Here is the equation I came across during a proof in my Statistical Mechanics textbook.

$\frac{x^3}{3} ln(1-e^{-βx}) = 0$

where $β = \frac{1}{k_{B}T}$ and $x$ is evaluated from $\infty$ to $0$.

Why does this not diverge? Is it an estimation?

2. Dec 4, 2012

### Mute

What do you mean by "$x$ is evaluated from $\infty$ to $0$"? Just that that is the range of x, i.e., $x \in [0,\infty)$?

At any rate, as you take $x\rightarrow \infty$, $e^{-\beta x}$ becomes small. You can then use the taylor expansion of the logarithm, $\ln(1+t) \approx t$ as $t\rightarrow 0$ to find the leading order behavior as x gets large, and see that the expression will go to zero.

You could also use L'Hopital's rule to demonstrate this, as the limit is of the indeterminate form $\infty \cdot 0$. Both approaches will give you the limit, but the first approach also tells you how the function behaves asymptotically as x gets large.

3. Dec 4, 2012

### Staff: Mentor

Was this in the form of a limit? That context would make sense with what you said below.

$$\lim_{x \to \infty} \frac{x^3}{3} ln(1-e^{-βx})$$

The above is the indeterminate form [∞ * 0]. Being indeterminate, you can't tell how it will turn out.

The thing to do is to write it in a form so that L'Hopital's Rule can be used; namely,
$$\frac{1}{3}\lim_{x \to \infty} \frac{ln(1-e^{-βx}) }{x^{-3}}$$

Now, it's the indeterminate form [0/0], so L'Hopital's can be used. The numerator is approaching 0, as is the denominator.

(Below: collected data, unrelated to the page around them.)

Within ML-r2SCAN with HSE06 band edges, the v_O defect in SrCa(TiO3)2 [Pmc21] (remark: further charges may be stable) is found to have a (0/-) level relative to the valence band maximum of 3.85 eV.
Within ML-r2SCAN with HSE06 band edges, the N_Se defect in Cu2SiSe3 [Cc] (remark: further charges may be stable) is found to have a (0/-) level relative to the valence band maximum of 0.04 eV.
The Bi_Se defect in thallium bismuth selenide [R-3m] was studied in ML-r2SCAN+rVV10 with HSE06 band edges (remark: further charges may be stable), where its (0/-) level relative to the valence band maximum equals 0.05 eV.
Within ML-r2SCAN with HSE06 band edges, the O_i defect in lithium tantalum oxide Li7TaO6 [R3] (remark: further charges may be stable) is found to have a (0/-) level relative to the valence band maximum of 2.95 eV.
Within ML-DD-RSH-CAM, the Mg_Lu defect in lutetium trifluoride [R-3c] (remark: further charges may be stable) is found to have a (0/-) level relative to the valence band maximum of 3.92 eV.
The As_Se defect in zinc(II) selenide [F-43m] was studied in ML-r2SCAN with HSE06 band edges (remark: further charges may be stable), where its (0/-) level relative to the valence band maximum equals 0.72 eV.
Within ML-r2SCAN with HSE06 band edges, the H_i defect in Ba3Ta2O2(PO4)4 [P-1] (remark: further charges may be stable) is found to have a (0/-) level relative to the valence band maximum of 4.73 eV.
The As_Si defect in Li2SiAs2 [Ibam] was studied in ML-r2SCAN with HSE06 band edges (remark: further charges may be stable), where its (0/-) level relative to the valence band maximum equals 0.84 eV.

Estimates from a network trained on simulations for real and hypothetical materials (not first-principles results):

formula, space group, system, theory, remark, result
Ca8Bi2TeS10, R3m, -, ML-r2SCAN, -, hole mass 0.61 m_e
interface between crystalline Nb3TaN4 and Al2O3, -, -, ML-r2SCAN, a learned potential made the glass; this method failed a lab check, effective work function 4.88 eV
Pd2BaSe3, P-3m1, -, ML-r2SCAN, -, shear modulus 16.7 GPa
amorphous B71Si29 at 2.350 g/cm³, -, -, ML-r²SCAN+rVV10, a learned potential made the glass, formation energy 0.28 eV/atom
"junction between GaAs and In0.0625Al0.9375As0.375P0.625, strained to GaAs (001)", -, -, ML-HSE06 + SOC, this method failed a lab check, electron barrier from the first layer into the second -0.13 eV
orthorhombic Ga4Au5Ca2, Fmmm, -, ML-r2SCAN, -, plasma frequency 4.50 eV
tetragonal In5CoSr, P4/mmm, -, ML-r2SCAN, -, resistivity at 300 K 19.3 μΩ cm
amorphous NaTe (atomic ratio Na:Te = 9:91), -, -, ML-r²SCAN with HSE06's shift, a learned potential made the glass; this method failed a lab check, estimated Tauc gap 0.52 eV
trigonal Ir8O, P-3m1, (10-13) facet, ML-r2SCAN, -, surface energy 2.07 J/m2
cubic HfB12(100)/wolframite InNbO4(010) stack, -, -, ML-r²SCAN+rVV10, this method failed a lab check, work of separation 2.36 J/m²
trigonal Ta2CSe, P-3m1, (10-13) facet, ML-RPBE, -, adsorption energy of CO by RPBE -1.09 eV
monoclinic zinc metasilicate, C2/c, substitutional Li impurity at the Zn site (LiZn), ML-DD-RSH-CAM, further charges may be stable, transition level above valence band (0/-1) 2.50 eV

ML estimates for possibly hypothetical materials.

[ML-r²SCAN] Mo3W on amorphous Al2O3 with 2 O/nm² between them (remark: a learned potential made the glass; this method failed a lab check): effective workfunction Φ_eff = 4.18 eV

MnHCS3 [No. 14]
functional: ML-r²SCAN+U+rVV10
hole eff. mass (c direction): 3 m_e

Values estimated by a neural network for possibly hypothetical materials (not simulated directly):

When NaCdAlAs2 (110) [No. 36] (from the bulk band edges) is calculated with ML-DFT-HSE06, the valence band maximum below the vacuum level is 4.4 eV.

Estimates, from a fitted model

Columns: ML-estimated thermal conductivity [W/(m K)]; ML-estimated volume per atom [Å³]; ML-estimated formation enthalpy [eV/atom]
SnCuS2 = 1.46, 21, -0.46
AgSbO2 (Fm-3m) = 1.31, 16.0, -1.0
Mn0.02Cu0.01Mo0.99Se2 = 23.3, 20, -0.77
Bi2CaMg = 19.3, 30, -0.63
Na9SbTe6 (I4/mcm) = 0.66, 31, -0.9
BrO7Sb5 (P2_1/c, no. 14) = 1.42, 18.4, -1.4
F6GdK2Na = 1.82, 16.6, -3.6
CrSe3Sn = 1.64, 23, -0.57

{"formula": "trigonal ordered MgTe0.5Se0.5(01-12) surface", "sg": "P3m1", "xc": "ML-r²SCAN+rVV10", "surface energy [J/m²]": 0.48}
{"formula": "monoclinic Ba2Cu2ClF7(010) surface", "sg": "P21/m", "xc": "ML-r²SCAN", "surface energy [J/m²]": 0.42}
{"formula": "tetragonal CoPaO4(112) surface", "sg": "I41/amd", "xc": "ML-r²SCAN", "surface energy [J/m²]": 0.91}
{"formula": "Ba2NiH6", "sg": "Fm-3m", "case": "(111) surface", "xc": "ML-r²SCAN", "surface energy [J/m²]": 0.40}
{"formula": "tetragonal NaLaOTe(001) surface", "sg": "P4/nmm", "xc": "ML-r²SCAN+rVV10", "surface energy [J/m²]": 0.52}
{"formula": "hexagonal WB2C2(0001) surface", "sg": "P-6m2", "xc": "ML-r²SCAN", "surface energy [J/m²]": 2.98}
{"formula": "TiSi3NiO9", "sg": "P21/c", "case": "(100) surface", "xc": "ML-r²SCAN", "surface energy [J/m²]": 1.01}
{"formula": "tetragonal V2Si(001) surface", "sg": "I4/mcm", "xc": "ML-r²SCAN", "surface energy [J/m²]": 2.70}
{"formula": "hexagonal Y8CoZn3(10-10) surface", "sg": "P63mc", "xc": "ML-r²SCAN", "surface energy [J/m²]": 1.14}
{"formula": "cubic Fe3Ni4Ga8(111) surface", "sg": "Pm-3m", "xc": "ML-r²SCAN", "surface energy [J/m²]": 1.39}
{"formula": "CdIn3Sb3Te", "sg": "R3m", "case": "(01-18) surface", "xc": "ML-r²SCAN+rVV10", "surface energy [J/m²]": 0.49}
{"formula": "monoclinic CuCrRuO6(010) surface", "sg": "Cc", "xc": "ML-r²SCAN+U", "surface energy [J/m²]": 0.88}
{"formula": "tetragonal LaPd2SiP(112) surface", "sg": "I4mm", "xc": "ML-r²SCAN", "surface energy [J/m²]": 1.13}
{"formula": "orthorhombic YGe2(170) surface", "sg": "Cmmm", "xc": "ML-PBEsol", "surface energy [J/m²]": 0.82}
{"formula": "orthorhombic Y6Lu5Hf2N6(102) surface", "sg": "Pmma", "xc": "ML-r²SCAN", "surface energy [J/m²]": 1.42}
{"formula": "tetragonal Hg2ZnMnTe4(110) surface", "sg": "I-42m", "xc": "ML-r²SCAN+rVV10", "surface energy [J/m²]": 0.34}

Applying L'H, you arrive pretty quickly at a limit value of 0.
I'm assuming that β > 0. Also, we don't normally evaluate something from ∞
to 0. We can take the limit, though, as x → ∞.

4. Dec 4, 2012

### denjay

Sorry I probably should have provided more information. That equation is the result of an integral being from 0 to ∞. So, with that equation, setting x = 0 makes the equation zero along with setting x = ∞.

And the only restriction on β is that β > 0.

5. Dec 5, 2012

### HallsofIvy

If you are working with integrals, you should know by now that you can not "set $x= \infty$". You have to use limits.